A Mississippi school has recently caught backlash for removing the classic novel To Kill a Mockingbird from their eighth-grade English curriculum. The novel focuses on a small Alabama town during the Great Depression, in which a black man is accused of raping a white woman. Author Harper Lee does not refrain from bringing the harsh truths of the time period to life: racism, sexism, abuse, and the injustice of the judicial system. The vice president of the Mississippi board, Kenny Holloway, claimed, “There is some language in the book that makes people uncomfortable, and we can teach the same lesson with other books” (Caron, 2017). Holloway is referring to the controversial use of the “n-word” in the novel. As parents and staff are split between the anger of such an influential book being pulled and the relief of not having to face the problem with their own children, a question arises: are children really so fragile they cannot handle a book that speaks of real issues in America?

Mississippi is censoring their children and sheltering them from the truth of the world. By pulling To Kill a Mockingbird from the curriculum, they are removing the students’ rights to learn about the problems that plague America. The idea of censoring schools is not a new concept, and it is especially prevalent in Southern states such as Alabama and South Carolina. These states have an ideal image of how slavery is portrayed. Censorship in the South is so strong that to this day, you can find Southerners who have grown up being taught that slavery did not in fact cause the Civil War, and that it was a myth conjured by the Union to break the unity of the Confederacy.
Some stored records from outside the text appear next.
Computed values

Compound & Space group & System & Functional & Remark & Result \\
\hline
rhombohedral ordered Cd$_{0.5}$Zn$_{0.5}$Se$_{0.5}$Te$_{0.5}$ & R3m & (10-10) plane strained biaxially by -0.8% & PET-OMAD-S (machine-learned potential) & - & E$_{strained}$ − E$_{unstrained}$ 0.935 meV per atom; direction-averaged in-plane stress σ$_{ip}$ (positive for tension) -0.653 GPa \\
CuPN2 & I-42d & +0.75% uniaxial strain along [110] & PET-OMat-S (machine-learned potential) & - & E$_{strained}$ − E$_{unstrained}$ 0.351 meV per atom; σ (uniaxial, tension positive) 1.650 GPa \\
tetragonal AlB$_{3}$N$_{4}$ & P-4m2 & +3% strain along the [110] axis, no transverse cell relaxation & PET-OMat-S (machine-learned potential) & - & E$_{strained}$ − E$_{unstrained}$ 10.53 meV per atom; σ (uniaxial, tension positive) 16.15 GPa \\
tetragonal Ga$_{2}$BAs$_{3}$ & I-4m2 & +3% biaxial strain in (001), no Poisson relaxation & DFT (PBEsol) & - & E$_{strained}$ − E$_{unstrained}$ 18.79 meV per atom; direction-averaged in-plane stress σ$_{ip}$ (positive for tension) 5.109 GPa \\
ZrS2Br2 & C2/m & -1% biaxial strain in the (001) plane & rVV10 & - & E$_{strained}$ − E$_{unstrained}$ 1.360 meV per atom; direction-averaged in-plane stress σ$_{ip}$ (positive for tension) -0.832 GPa \\
monoclinic ordered Cs$_{0.5}$Rb$_{0.5}$HS & Pm & +1.5% biaxial strain in (100), no Poisson relaxation & DFT (PBEsol) & - & E$_{strained}$ − E$_{unstrained}$ 1.104 meV per atom; direction-averaged in-plane stress σ$_{ip}$ (positive for tension) 0.414 GPa \\
monoclinic BiSbV$_{2}$O$_{8}$ & P2 & +4.5% biaxial strain in (100), no Poisson relaxation & BEEF-vdW & - & E$_{strained}$ − E$_{unstrained}$ 8.385 meV per atom; direction-averaged in-plane stress σ$_{ip}$ (positive for tension) 1.855 GPa \\
tetragonal AlGa$_{2}$PAs$_{2}$ & I-4m2 & (001) plane strained biaxially by -0.8% & PET-OMAD-S (machine-learned potential) & - & E$_{strained}$ − E$_{unstrained}$ 0.909 meV per atom; direction-averaged in-plane stress σ$_{ip}$ (positive for tension) -0.842 GPa \\
hexagonal ordered KSe$_{0.5}$S$_{0.5}$ & P6$_{3}$mc & (0001) plane strained biaxially by +1.5% & DFT (LDA) & - & E$_{strained}$ − E$_{unstrained}$ 2.180 meV per atom; direction-averaged in-plane stress σ$_{ip}$ (positive for tension) 0.817 GPa \\
tetragonal CoFeTa$_{4}$ & I422 & [110]–[001] shear strain: +1.5% & EAM (force field) & - & E$_{strained}$ − E$_{unstrained}$ 0.580 meV per atom; shear stress τ 0.811 GPa \\
Ag2HgGeSe2Te2 & Fmm2 & +3% uniaxial strain along [100] & r²SCAN+D3(BJ)-ATM & - & E$_{strained}$ − E$_{unstrained}$ 2.247 meV per atom; σ (uniaxial, tension positive) 0.793 GPa \\
tetragonal Zn$_{4}$CsP$_{3}$ & P4/mmm & uniaxially strained by -1.2% along [001] & PBEsol+D3(BJ) & - & E$_{strained}$ − E$_{unstrained}$ 0.470 meV per atom; σ (uniaxial, tension positive) -0.579 GPa \\
triclinic BeCdGeOS$_3$ & P1 & -1% biaxial strain in the (010) plane & DFT (r2SCAN) & - & E$_{strained}$ − E$_{unstrained}$ 1.340 meV per atom; direction-averaged in-plane stress σ$_{ip}$ (positive for tension) -1.153 GPa \\
tetragonal Ag$_{2}$TeI$_{4}$ & I4/m & (100) plane strained biaxially by -1.6% & DFT (r2SCAN) & - & E$_{strained}$ − E$_{unstrained}$ 1.771 meV per atom; direction-averaged in-plane stress σ$_{ip}$ (positive for tension) -0.484 GPa \\
rhombohedral SnCdLi$_{2}$Br$_{6}$ & R3 & (10-10) plane strained biaxially by +1.5% & DFT (r2SCAN) & - & E$_{strained}$ − E$_{unstrained}$ 1.495 meV per atom; direction-averaged in-plane stress σ$_{ip}$ (positive for tension) 0.572 GPa \\
tetragonal Sr$_{2}$OPo & P4/nmm & [001]–[110] shear strain: +3% & DFT (PBEsol) & - & E$_{strained}$ − E$_{unstrained}$ 1.124 meV per atom; shear stress τ 0.444 GPa \\
monoclinic ordered Cs$_{0.25}$Rb$_{0.25}$K$_{0.5}$CdAs & C2/m & uniaxially strained by -1.2% along [001] & DFT (PBEsol) & - & E$_{strained}$ − E$_{unstrained}$ 0.873 meV per atom; σ (uniaxial, tension positive) -0.781 GPa \\
rhombohedral germanium carbide (GeC) & R-3m & -1.5% biaxial strain in (0001), no Poisson relaxation & GFN1-xTB (tight binding) & - & E$_{strained}$ − E$_{unstrained}$ 6.804 meV per atom; direction-averaged in-plane stress σ$_{ip}$ (positive for tension) -5.846 GPa \\
ZnV2O6 & C2 & +0.75% biaxial strain in the (100) plane & DFT (PBEsol) & - & E$_{strained}$ − E$_{unstrained}$ 0.679 meV per atom; direction-averaged in-plane stress σ$_{ip}$ (positive for tension) 1.095 GPa \\
MgCd2HgS4 & I-42m & +1% biaxial strain in the (001) plane & mBEEF & - & E$_{strained}$ − E$_{unstrained}$ 0.688 meV per atom; direction-averaged in-plane stress σ$_{ip}$ (positive for tension) 0.525 GPa \\
stannite-type SnHgCu$_{2}$S$_{4}$ & - & uniaxially strained by +2% along [110] & N12 & - & E$_{strained}$ − E$_{unstrained}$ 1.806 meV per atom; σ (uniaxial, tension positive) 1.506 GPa \\
monoclinic BiLu$_{2}$AsO$_{8}$ & C2 & (001) plane strained biaxially by +1.2% & DFT (PBEsol) & doubtful: the cells may differ in a second way, such as a distortion that only some of them made, so their differences needn't come from the stated change & E$_{strained}$ − E$_{unstrained}$ 0.975 meV per atom; direction-averaged in-plane stress σ$_{ip}$ (positive for tension) 1.183 GPa \\
tetragonal GaIn$_{2}$P$_{3}$ & I-4m2 & (001) plane strained biaxially by -1.5% & mBEEF & - & E$_{strained}$ − E$_{unstrained}$ 3.802 meV per atom; direction-averaged in-plane stress σ$_{ip}$ (positive for tension) -1.954 GPa \\
zinc-blende CdTe & F-43m & +4.5% uniaxial strain along [110] & DFT (r2SCAN) & - & E$_{strained}$ − E$_{unstrained}$ 8.253 meV per atom; σ (uniaxial, tension positive) 1.655 GPa \\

Censorship directly contradicts the First Amendment, which prohibits the suppression of information, which may be considered objectionable, harmful, sensitive, politically incorrect, or inconvenient by authorities or institutions. The ugly truths of history are taught so that youth can pull apart how each event affected another, and understand why those ugly truths are kept down and only spoken of in hushed whispers. These schools are directly removing the children’s choice by discarding these ugly truths from curriculum.

Less children are learning the ugly truths of history, and it is all because of the discomfort some may feel as a price of their understanding. More children need to learn and discuss controversial topics such as racism, abuse, rape, and sexuality. They need to learn how to remove the taboo from subjects deemed difficult, as opposed to shying away from anything that makes them the slightest bit uncomfortable or causes the slightest spark of independent thought.